Regional trend threatens rural opportunity program
Marion County Economic Development Director Teresa Huffman scrolled through 200 emails.
All of them inquired about moving to a rural opportunity zone, although many of the would-be applicants do not even specify that they want to move to Marion to receive student loan forgiveness and Kansas Income Tax exemption the program provides.
Those that are serious usually want student loan help to move into the state. Huffman said the county has already used funds on past ROZ applicants. She met with Commissioners Monday to ask for more funding for the program.
However, what Huffman was illustrating with pages and pages of emails is a new trend for local economies — young people are traveling to areas where they want to live and then finding jobs. She discussed the effects of this trend at the Regional Economic Area Partnership meeting on Friday.
One of the side effects to this trend is that grants are being disbursed to regional organizations instead of directly to counties. The county received $50,000 in a Rural Business Opportunity grant last year from U.S. Department of Agriculture. Key Convenience Store in Lincolnville is one of the businesses that used the grant.
While Huffman said, the county still has funding left from that grant to use toward local businesses she cannot apply for the grant this year because USDA is choosing to supply those grants regionally.
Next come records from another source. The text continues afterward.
Within DFT-r2SCAN, N replacing C (site 3 of 8) in Ta3Si5C8 in P3m1, #156 (dopant: N, 12.5%) is found to have a unit-cell edge length a of 3.156 Å, a c of 21.56 Å, an average distance from the dopant site to its 4 nearest neighbors of 1.943 Å and a ΔV_atom/V_atom of -1.478 %.
Within DFT-r2SCAN, the (100) surface plane of V8W in I4/mmm, #139 (8.9 Å thick) is found to have a calculated Eg of 0.00 eV.
The (10-10) surface plane of Pt2Ga2Al in P-3m1, #164 (11.0 Å thick) was studied in DFT-HSE06 (remark: doubtful: it includes the strain energy of another functional's geometry), where its surface energy γ equals 1.65 J/m^2.
The (10-10) surface plane of Y3RuGa3Ge2 in P-62m, #189 (11.9 Å thick) was studied in WC, where its electronic density of states near the Fermi level (within about 0.2 eV) equals 0.482 states/eV per atom.
Within DFT-r2SCAN, Sb substituting for Ru in NbRu2Al in Fm-3m (6.25% Sb) is found to have an electronic density of states near the Fermi level (within about 0.4 eV) of 0.440 states/eV per atom.
Within SG4, the (001) surface of Ta10Nb in C2/m (7.1 Å film) is found to have a work function of 3.76 eV.
A neutral missing Mo atom (site 2 of 4) in NbMo15 in Pm-3m, #221 (32-atom cell, Mo-rich growth conditions) was studied in DFT-HSE06 (remark: doubtful: it includes the strain energy of another functional's geometry), where its formation energy equals 3.94 eV.
Within DFT-PBEsol, BaBePH in P3m1 is found to have a lowest ω_opt(Γ) (< 0 if imaginary) of 173.4 cm^-1.
A neutral missing Sb atom (site 7 of 8) in Ga5Al3Sb8 in Cm, #8 (relative to the pure elements, supercell of 48 atoms) was studied in DFT-PBEsol (remark: doubtful), where its formation energy equals 2.67 eV.
Within rVV10, an ultrathin sheet of Bi2Sb4STe8 in Cm, #8 (2 monolayers) is found to have an E_vac − E_CBM of 4.76 eV.
Neutral Al on the Pb site (site 2 of 2) in NaAlPb2O6 in R3, #146 (relative to the pure elements, supercell of 40 atoms) was studied in PBEsol+D3(BJ) (remark: doubtful: it includes the strain energy of another functional's geometry), where its formation energy equals -2.52 eV.
The (010) surface of Mg2CdS2Se in Cmc21 (7.1 Å film) was studied in MS0 (remark: doubtful: it includes the strain energy of another functional's geometry), where its surface energy γ equals 0.49 J/m^2.
A neutral Al vacancy (site 5 of 5) in In2Al5P5As2 in R3m (42-atom cell, from the pure elements) was studied in DFT-PBEsol (remark: doubtful: it relaxed to a cell whose proportions differ from the given one's by over 8%), where its formation energy equals 4.94 eV.
Within r2SCAN+SOC, Ca replacing Mg (4-fold site) in Mg9Si5 in P6_3/m, #176 (site fraction 1/18) (remark: doubtful: it includes the strain energy of another functional's geometry) is found to have a substitution energy of -0.59 eV.
Within DFT-r2SCAN, the (001) surface plane of IrCo in I4_1/amd, #141 (7.4 Å thick) (remark: doubtful) is found to have a work function of 5.06 eV.
Within TASK, the (11-20) surface of Ca3SeC3 in P-6m2 (8.1 Å film) is found to have a calculated Eg (direct) of 1.907 eV.
Within HISS, a substitutional Zn atom in Nb (columbium) in Im-3m, #229 (site fraction 1/32) is found to have an electronic density of states near the Fermi level (within about 0.4 eV) of 1.017 states/eV per atom.
Nb2CoIr5 in I4/mmm, #139 was studied in BEEF-vdW, where its electronic density of states near the Fermi level (within about 0.4 eV) equals 0.584 states/eV per atom and its excess enthalpy over a mechanical mixture of Pm-3m NbIr3 and Pm-3m NbCo3 equals 9.483 meV atom⁻¹.
Pd4In3Al in P4/mmm, #123 was studied in SOGGA (remark: doubtful: it includes the strain energy of another functional's geometry), where its formation energy per atom equals -0.63 eV per atom.
Mg replacing In (site 2 of 4) in In4GaAlSb6 in Pmm2, #25 (site fraction 1/8) was studied in HSE03 (remark: doubtful), where its electronic density of states near the Fermi level (within about 0.4 eV) equals 0.366 states/eV per atom.
K2NaCoN6O12 in Fm-3, #202 was studied in DFT-HSE06, where its unit-cell edge length a equals 10.33 Å.
Ni replacing Au (4-fold site) in BaAu2GaAl in Cmme, #67 (site fraction 1/12) was studied in DFT-PBEsol, where its electronic density of states near the Fermi level (within about 0.4 eV) equals 0.558 states/eV per atom.
Within DFT-PBEsol, Nb substituting for Ru in LiAg3Ru2O6 in C2/m (1 in 6) is found to have a spin polarisation near the Fermi level of -53.17 %.
Within HSE12, SnTaO3 in C2 is found to have a calculated Eg of 0.21 eV.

Marion County is a part of regional economic development organizations, including South Central Kansas Economic Development District, and receives funds from those organizations.
However, Huffman said regional groups are often inclined to split funds with higher percentages heading to counties that are more populous. Huffman gave the example of Flint Hills Frontiers. Marion County is listed as a part of the group, but the group’s focus has been on counties around U.S. 70 like Riley, Dickinson and Wabaunsee.